Depending on how seriously you take the concept of sex addiction, Thanks for Sharing is either really engaging or thoroughly preposterous. In any event, it’s a movie that never quite delivers. Adam (Mark Ruffalo), an environmental consultant, has gone five years without relapsing into porn or masturbation, in large part because he micromanages his personal living space to exclude the existence of television or a laptop. He’s part of a 12-step group, sponsored by Mike (Tim Robbins), and is now in turn sponsoring reluctant addict Neil (Josh Gad). The concept of addiction and recovery permeates this light romantic comedy, with Mike a firm proponent of the need for steady programming to transcend one’s demons. (There’s an interesting subplot involving Mike’s drug-addict son Danny, played by Patrick Fugit, who chooses to forego counseling in favor of white-knuckling it.) Adam talks the talk, not just to his sponsee but presumably to himself, especially after he tentatively embarks upon a romance with Phoebe (Gwyneth Paltrow).
Director Stuart Blumberg, working on a script he co-wrote with Matt Winston, demonstrates some of the keen observational skill he brought to his The Kids are Alright script, but he seems unsure just how much he wants to delve into his main characters’ situations, let alone their psyches. To be fair, he’s aided by an incredibly strong cast, especially the oddly appealing Gad—how can such a pervert engender our empathy?—and, in her strong film debut, Alecia Moore (aka Pink), as Dede, a hairdresser who has always used sex as a weapon. Ruffalo and Paltrow are extremely well-matched, each playing characters equally attractive and neurotic. And Robbins perfectly straddles that fine line between being a pompous ass, constantly spewing 12-speak jargon, and a flawed survivor, ignoring the pain his past actions have inflicted upon his son and wife (Joely Richardson).
No, the problem with Thanks for Sharing has nothing to do with is the on-screen talent.

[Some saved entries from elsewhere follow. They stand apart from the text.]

Computed values

PBE0-D3(BJ)//ωB97X-D3(BJ) run on the gas-phase ion-pair formation e⁻ + GaBr3(NHMe2) → GaBr2(NHMe2)⁺ + Br⁻ + e⁻ (remark: not checked against measurements) finished: 0 K thermochemical limit for the reaction = 6.87 eV
B2GP-PLYP-D3(BJ)//ωB97X-D3(BJ) run on gas-phase dissociative electron attachment e⁻ + Al(OiPr) → Al + OiPr⁻ (remark: not checked against measurements) finished: 0 K thermochemical limit for the reaction = 3.36 eV
ωB97M-V//ωB97X-D3(BJ) run on dissociative attachment process e + PHCl2 → Cl + PHCl⁻ in the gas phase (remark: not checked against measurements) finished: 0 K thermochemical limit for the reaction = 1.92 eV
CCSD(T)//ωB97X-D3(BJ) run on the gas-phase dissociative ionization e⁻ + SiCl(OH)3 → Si(OH)3⁺ + Cl + 2 e⁻ (remark: not checked against measurements) finished: 0 K thermochemical limit for the reaction = 11.79 eV
PBE0-D3(BJ)//ωB97X-D3(BJ) run on the gas-phase ion-pair formation e⁻ + 2-C5F8 → CF3CFCCCF3⁺ + F⁻ + e⁻, parent molecule: octafluoro-2-pentyne (remark: not checked against measurements) finished: 0 K thermochemical limit for the reaction = 10.32 eV
PBE0-D3(BJ)//ωB97X-D3(BJ) run on dissociation of an isolated PClBr2 molecule into PBr2 and Cl⁻ upon capture of a free electron (remark: not checked against measurements) finished: 0 K thermochemical limit for the reaction = -0.34 eV
PBE0-D3(BJ)//ωB97X-D3(BJ) run on dissociation of an isolated SiH3I molecule into SiH2I and H⁻ upon capture of a free electron (remark: not checked against measurements) finished: 0 K thermochemical limit for the reaction = 3.02 eV
r2SCAN-D4//ωB97X-D3(BJ) run on dissociative attachment process e + PdOCl → Cl + PdO⁻ in the gas phase (remark: not checked against measurements) finished: 0 K thermochemical limit for the reaction = 1.70 eV
r2SCAN-D4//ωB97X-D3(BJ) run on the gas-phase dissociative ionization e⁻ + HfCp2F2 → HfCpF2 + Cp⁺ + 2 e⁻ (remark: not checked against measurements) finished: 0 K thermochemical limit for the reaction = 12.01 eV
PBE0-D3(BJ)//ωB97X-D3(BJ) run on gas-phase dissociative electron attachment e⁻ + InMe2Et → InMe2 + C2H5⁻ (remark: not checked against measurements) finished: 0 K thermochemical limit for the reaction = 2.73 eV
B2GP-PLYP-D3(BJ)//ωB97X-D3(BJ) run on reaction SiHFClBr(g) + e⁻ → SiHFBr⁺(g) + Cl⁻(g) + e⁻ (remark: not checked against measurements) finished: 0 K thermochemical limit for the reaction = 9.12 eV
PBE0-D3(BJ)//ωB97X-D3(BJ) run on dissociation of an isolated CFCl2Br molecule into CFCl2 and Br⁻ upon capture of a free electron (remark: not checked against measurements) finished: 0 K thermochemical limit for the reaction = -0.84 eV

Rather, it’s that the determination to present sex addiction as a real condition (and not just an Anthony Weiner punch line) juxtaposed with its breezier boy-meets-girl romance falls flat. Too much self analysis, even by attractive performers like Ruffalo, becomes akin to wallowing in your own filth, and makes the viewer want to slap some sense into the characters, a la Cher in Moonstruck.